Southwest Considers Stand-Alone AirTran If Pilot Vote Fails

Southwest Airlines Co. told pilots it would keep operating newly acquired AirTran Holdings Inc. as a stand-alone carrier if union members don’t agree to combine seniority lists.

Southwest briefed pilots on a “Plan B” for “separate and unintegrated” operations after that union declined to hold a membership election on a seniority proposal, according to an AirTran union summary obtained by Bloomberg News. Pilots at both airlines are now voting until Nov. 7 on a new agreement.

Keeping AirTran flying on its own would run counter to the goal of folding the discount carrier into Southwest, the biggest low-fare airline. Dallas-based Southwest paid $1 billion in cash and stock in May to buy AirTran, winning access to fly into Atlanta, home of the world’s busiest airport.

“I’m sure that’s not what management planned when they acquired AirTran,” said Hunter Keay, a Wolfe Trahan & Co. analyst in New York who recommends holding Southwest. “It probably is to some degree a negotiating tactic.”

Pilots’ approval of one seniority list would give Southwest a timeline to blend workforces and fleets, and set union members’ rankings for pay, schedules and the types of jets they fly. For AirTran pilots, ratification will mean “certainty of integration,” Southwest said in a Sept. 22 letter to union members.

Staying Flexible

Southwest has met with pilots to explain “what that vote is and what it does,” Beth Harbin, an airline spokeswoman, said in an interview today. “Absent approval, we have to think about, ‘Where is the flexibility?’”

Harbin declined to discuss the AirTran union summary or what options Southwest would consider if pilots don’t accept the new seniority agreement.

“I’m certainly not going to go into any detail about what that flexibility is,” Harbin said. “Our focus is going to be on getting the deal with the pilots done quickly because that really does set a good momentum for the rest of the integration.”

Jim Morris, a spokesman for the Air Line Pilots Association at AirTran, declined to comment, as did Jacob North, a spokesman for the Southwest Airlines Pilots’ Association. AirTran has about 1,700 pilots, while Southwest has more than 6,000.

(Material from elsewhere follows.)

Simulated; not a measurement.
{"formula": "La2SiO5", "space_group": "P2_1/c", "property": "core-level shift in X-ray photoemission", "of": {"line": "La 3d", "reference": "fcc lanthanum, in space group 225"}, "method": {"name": "r²SCAN without spin–orbit coupling, with a core electron taken out of one atom in a supercell of 64 atoms, and the valence electrons relaxed (ΔSCF). Our own script subtracts the reference crystal's result", "program": "VASP 6.6.1, with our DFT code and pydefect 0.10.1 for a charged supercell's images", "known_error": "We have set no line of La against a measurement, and it may miss by more than other elements' did. In our tests on 16 lines of oxides with a gap, 11 shifts were 0.4 to 1.5 eV above the measured ones, by 1.1 on average, and the others, which were Ti's and those of the narrow-gap Bi₂O₂Se, were up to 0.8 below them."}, "notes": ["The hole leaves the supercell charged. The screening part includes a correction of +0.58 eV for its periodic images, with the electrons' permittivity of 3.6 to 3.7 that our DFT code gives in r²SCAN.", "Counted from the valence band's top, as the known error's measurements of such crystals are too, a shift tells as much of that top as of the atom's charge. Counted from the Fermi level, as most spectra are, the line would lie higher by up to that top's real distance from the conduction band. The top is r²SCAN's, whose error differs between kinds of state, so a small shift between two crystals with unlike tops may be the functional's.", "A real line of La is often split, since a hole can change the filling of the f shell or couple to it, and this gives only one energy for it. The shell needn't screen the hole here as it does in the reference, which can itself shift the line by 1 eV or more. In our tests, a second code's shift was 0.7 eV lower than VASP's for La in LaN, and 1.2 for Ce in CeO₂.", "The sites of La are numbered as the structure lists them, and a value without a site is the mean over its atoms.", "A positive shift is a higher binding energy than the reference's. The initial-state part is from the level's depth in the ground state, and the screening part is positive where the hole is screened less well than in the reference. Satellites, vibrations and surfaces are left out.", "The level's depth is from the crystal's own cell, and the screening part from two runs of the supercell with the same settings, with the hole and without. There the hole's atom is a species of its own, and the others may have softer PAW files.", "The reference was calculated at its structure as relaxed in r²SCAN.", "The remaining notes are on the crystal's structure and ground state.", "The gap in r²SCAN is typically 20 to 30% too narrow, by our tests."], "caution": "The crystal's structure or ground state is in some doubt; see the notes after the results.", "structure": {"cell": {"a": 9.307, "b": 7.591, "c": 7.023, "beta": 108.86}, "sites": [["La", "4e", 0.0106, 0.125, 0.233], ["La", "4e", 0.3895, 0.1566, 0.0947], ["Si", "4e", 0.299, 0.5755, 0.0421], ["O", "4e", 0.112, 0.1269, 0.9531], ["O", "4e", 0.1207, 0.6313, 0.9944], ["O", "4e", 0.2916, 0.0725, 0.3674], ["O", "4e", 0.3656, 0.0372, 0.7515], ["O", "4e", 0.4087, 0.7412, 0.0529]], "relaxed_in": "r²SCAN", "starting_structure": "a calculated one from the Materials Project"}, "values": {"binding_energy_shift_eV": 0.73, "initial_state_part_eV": -3.45, "screening_part_eV": 4.17, "binding_energy_shift_by_site_eV": {"La1": 0.51, "La2": 0.95}, "initial_state_part_by_site_eV": {"La1": -3.69, "La2": -3.2}, "screening_part_by_site_eV": {"La1": 4.2, "La2": 4.15}, "counted_from": "the valence band's top", "reference_counted_from": "the Fermi level"}, "ground_state": {"method": "r²SCAN", "program": "our DFT code", "energy_above_hull_meV_per_atom": 0, "magnetic_order": "none"}, "notes_on_the_results": {"notes": ["Only the shift is given, since we have no measured line of the reference to set a scale.", "The remaining notes are on the crystal's structure and ground state.", "Learned potentials relaxed some other structures of this formula and put them higher, and DFT didn't calculate them, so one may still be lower."]}, "run_times": {"this_property": ["Our DFT code, r²SCAN DFPT permittivity and Born charges with their ground state (32 atoms, 24 k-points, further k-points of its own for the field's response): 19 s on 16 vCPUs (AMD EPYC).", "pydefect, image-charge correction: 2 s on 4 vCPUs (AMD EPYC).", "Its runs, timed or not, include those on its reference."]}}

Southwest rose 2.3 percent to $8.15 today in New York trading. The stock has fallen 37 percent this year for the third-worst decline among 10 carriers in the Bloomberg U.S. Airlines Index.

Pilot Balloting

The seniority agreement now being voted on by pilots was crafted after AirTran’s union decided against sending the original version to rank-and-file members. Under the new plan, current Southwest pilots’ seniority rights would be protected, and AirTran pilots would get pay raises.

“The company believes this proposal strongly merits your support,” Southwest said in the Sept. 22 letter.

If the ratification vote falls short, Southwest executives have developed “Plan B” as a contingency, according to the AirTran union summary. Details of that strategy were completed on Sept. 20, the summary said.

“Plan B calls for AAI and SWA to remain separate and unintegrated,” according to the summary, using abbreviations for AirTran and Southwest.

Savings, Revenue

A stand-alone AirTran would provide the same savings and revenue benefits because it would keep collecting $200 million a year in fees for checked bags, and AirTran’s Boeing Co. 717s wouldn’t be blended into Southwest’s fleet, the summary said. Southwest flies only Boeing 737s.

“It’s certainly a valid strategy,” Keay, the Wolfe Trahan analyst, said in an interview.

Southwest has said it expects that full integration of the airlines would take about two years after receiving regulatory approval to operate as a single carrier in 2012’s first quarter. Pilots’ failure to agree on an integration plan can scuttle mergers or keep airlines from operating as a single carrier after a tie-up.

Southwest’s 2009 bid for Frontier Airlines Holdings Inc. faltered when the carriers’ pilots couldn’t agree on seniority. US Airways Group Inc. pilots are still feuding over seniority after the carrier’s creation in the 2005 merger of its namesake predecessor and America West Holdings Corp., forcing management to follow separate work agreements with two unions.